Any producer, whatever his size, who processes cereals on his agricultural holding for use in animal feed on that holding is exempt from paying cereals co-responsibility levy on that grain.
Does it not appear from the right hon. Gentleman's earlier answers that small and medium-sized producers, which are much more likely to have to buy feed rather than rely upon their own, will have to pay the levy? As a result, in an industry which is very competitive and in which margins are tight, is is not likely that some producers will go out of business?
I cannot accept that final comment. The hon. Gentleman should understand that many medium-sized and smaller farms mix a good deal of their feeding-stuffs at home and therefore would not pay the levy. However, grain that goes for processing, including the manufacture of animal feeds, will be subject to the levy.
Does my right hon. Friend accept that there is considerable urgency about resolving the problem to which he referred earlier? There is much uncertainty in the intensive livestock industry as to who will pay the levy and costs are, therefore, affected in one way or the other.

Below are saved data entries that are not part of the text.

Simulation summary

## double perovskite Sr2CdTeO6
r2SCAN results
m*h,b: 3.4 mₑ
hole effective mass mh* at 24° from the (001) normal: 3.9 mₑ
effective mass of holes at an angle of 11° to [10−1]: 5.4 mₑ

## Cd1 Cs3 F9 Hg2 in P-3m1, No. 164
r2SCAN results
m* of holes parallel to the (001) plane: 1.0 mₑ
c-axis hole effective mass: 1.1 mₑ

## Co2 Ni1 V1 in R-3m, No. 166
r2SCAN results
magnetic moment per atom: 0.28 μ_B/atom

## Rh3 Ti4 in R-3, No. 148
r2SCAN results
Vzz at the Rh nucleus: -3.40 ×10²¹ V/m²
EFG asymmetry parameter η at the Rh site: 0.13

First-principles data

r2SCAN+SOC predicts that TaW4 in R-3m, no. 166 ((11-20) plane strained biaxially by +2%, remaining dimensions unchanged) has a density of states within about 0.2 eV of the Fermi level of 0.355 states/eV per atom, an energy relative to the unstrained cell of 25.78 meV/atom and a mean in-plane stress, positive in tension of 12.23 GPa.
HSE12+SOC gives TiNi2B2 in I4/mmm, no. 139 a density of states within about 0.2 eV of the Fermi level of 0.342 states/eV per atom.
HSE06 predicts that YPtAuAg in I-4m2 (-0.5% uniaxial strain along [001]) has a density of states within about 0.2 eV of the Fermi level of 0.344 states/eV per atom, a mean Fermi velocity of 6.358 10⁵ m/s, an energy relative to the unstrained cell of 0.213 meV/atom and a uniaxial stress, positive in tension of -0.628 GPa.
r2SCAN+D3(BJ) gives BaAlAgGe2 in I-4m2 (on the lattice of BaMgAgGe2) a density of states within about 0.2 eV of the Fermi level of 0.352 states/eV per atom.
AM05 predicts that ZrPdCuSn in F-43m, no. 216 has a density of states within about 0.2 eV of the Fermi level of 0.359 states/eV per atom and a mean Fermi velocity of 6.338 10⁵ m/s.
HSE12s gives SrSnC in P4/nmm (on the lattice of SrSnN) a density of states within about 0.2 eV of the Fermi level of 0.253 states/eV per atom.
PBEsol gives LaYNiCu in Amm2, no. 38 a density of states within about 0.2 eV of the Fermi level of 0.847 states/eV per atom, a shear modulus (Hill average) of 19.36 GPa, a Young's modulus (Hill average) of 52.84 GPa, a Drude plasma energy (mean over directions) of 3.618 eV, a resistivity times mean free path, ρλ (mean over directions) of 13.47 10⁻¹⁶ Ω m² and a Poisson's ratio (Hill average) of 0.365.
LDA gives Ni2In2Ge in P-3m1, no. 164 a density of states within about 0.2 eV of the Fermi level of 0.386 states/eV per atom.
PBEsol predicts that Sn3S5Se in P3m1, no. 156 (in the unit cell of V3S5Se) has a density of states within about 0.2 eV of the Fermi level of 0.367 states/eV per atom.
r2SCAN+SOC gives TaTi3Si2Ge2 in Pmmm a density of states within about 0.2 eV of the Fermi level of 0.546 states/eV per atom.
rev-vdW-DF2 predicts that Hf3TiGe2 in Fmm2, no. 42 has a density of states within about 0.2 eV of the Fermi level of 0.434 states/eV per atom.
LDA predicts that Nb2CoIr3 in R-3m, no. 166 has a density of states within about 0.2 eV of the Fermi level of 1.366 states/eV per atom and a largest spin moment on one atom of 0.000 μB.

There is also uncertainty about the future purchasing arrangements for feed. Does he expect to have the problem resolved within days, or weeks?
There is no uncertainty about who is exempt from the levy. A producer who produces grain on his own agricultural holding for use in animal feed on that holding is not liable to pay the levy. I am perfectly well aware that there have been delays in finalising the Community regulations and that that has disrupted trade. I regret this. I and my officials have kept in close and continuous contact with interested trade organisations. We have always sought to clear up the uncertainties as quickly as possible, and we shall continue to do that.
How can the right hon. Gentleman say that when his Department has not defined an agricultural holding for the purpose of the levy? This is important, because if integrated producers are exempted from the co-responsibility levy, it means that one third of the feed grain produced in Britain will be exempt and the statement of my hon. Friend the Member for Leeds, Central (Mr. Fatchett) that small and medium-sized producers will be penalised unfairly is justified.
I hope that the hon. Gentleman understands what he is saying. He must understand that the more farms there are that are manufacturing feed and which we ask to pay the levy, even though they may be large integrated holdings, the more money may unnecessarily go to the Community's funds from Britain. We must weigh one thing against the other.
Does my right hon. Friend accept that the application of the levy will cause great unfairness, specially to producers such as Twydale Turkeys in my constituency, which purchases 45,000 tonnes of feed from four mills and will be put at a competitive disadvantage? It could also result in those mills having to reduce employment. What action can he take to make the application of the levy fairer among various sectors of the industry?
My hon. Friend will recall that when we debated the matter before the price-fixing resolution we agreed that inherent in the levy system was some discrimination and unfairness, and so it has proved. That is why we did everything we could to avoid a co-responsibility levy in those price-fixing negotiations.